What you are asked to do:
Using the article on testing a varistor, answer the following:
(a) To what is a varistor likened in the way it protects expensive devices from power surges?
(b) What size is the varistor usually said to be?
(c) Which tool is used to pry the lead loose from the connection?

Extract to read:
How to Test a Varistor

By J.T. Barett
A varistor, electronics, voltage surges
electronics image by Michael Shake from Fotolia.com

A varistor is an electronic component that protects expensive devices from harmful power surges, much like a shock absorber. For example if there is a power surge, the varistor, normally having a very high resistance, responds to the voltage spike by absorbing its energy with a very low resistance. This may blow the equipment’s fuse, but it will protect the expensive electronics. A varistor that’s received a strong electrical jolt may remain at low resistance and should be tested.

Step 1

Disconnect the electronic equipment from the wall outlet.

Step 2

Open the case with the screwdrivers and locate the varistor. It is usually a brightly colored disk the size of a coin. The varistor will likely be wired to a fuse holder. If the varistor is visibly burned through or broken, replace it immediately.

Step 3

Desolder and disconnect one of the varistor’s leads. Heat the lead with the soldering iron until the solder melts, and remove the solder with the desoldering tool. Carefully pry the lead loose from the connection with the long-nosed pliers. With the varistor removed from the circuit, you can now measure its resistance.

Recorded information:
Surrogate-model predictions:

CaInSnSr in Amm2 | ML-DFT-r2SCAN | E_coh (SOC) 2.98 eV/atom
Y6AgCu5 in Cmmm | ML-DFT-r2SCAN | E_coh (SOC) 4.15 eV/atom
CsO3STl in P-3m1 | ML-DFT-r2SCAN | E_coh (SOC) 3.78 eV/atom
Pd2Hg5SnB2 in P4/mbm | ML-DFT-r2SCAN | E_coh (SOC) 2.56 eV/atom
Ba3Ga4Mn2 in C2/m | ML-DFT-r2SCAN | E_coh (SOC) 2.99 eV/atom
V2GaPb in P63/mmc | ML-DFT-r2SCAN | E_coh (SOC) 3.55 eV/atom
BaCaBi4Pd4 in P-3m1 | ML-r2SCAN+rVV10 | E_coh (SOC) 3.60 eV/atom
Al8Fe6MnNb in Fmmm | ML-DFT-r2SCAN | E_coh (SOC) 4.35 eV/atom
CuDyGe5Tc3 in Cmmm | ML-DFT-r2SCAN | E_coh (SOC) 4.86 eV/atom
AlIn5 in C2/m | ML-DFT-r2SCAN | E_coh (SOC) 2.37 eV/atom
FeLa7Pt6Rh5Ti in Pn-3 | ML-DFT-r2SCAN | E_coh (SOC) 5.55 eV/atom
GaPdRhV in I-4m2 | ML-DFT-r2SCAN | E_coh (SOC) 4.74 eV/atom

Written answer:
(a) A shock absorber.
(b) The size of a coin.
(c) The long-nosed pliers.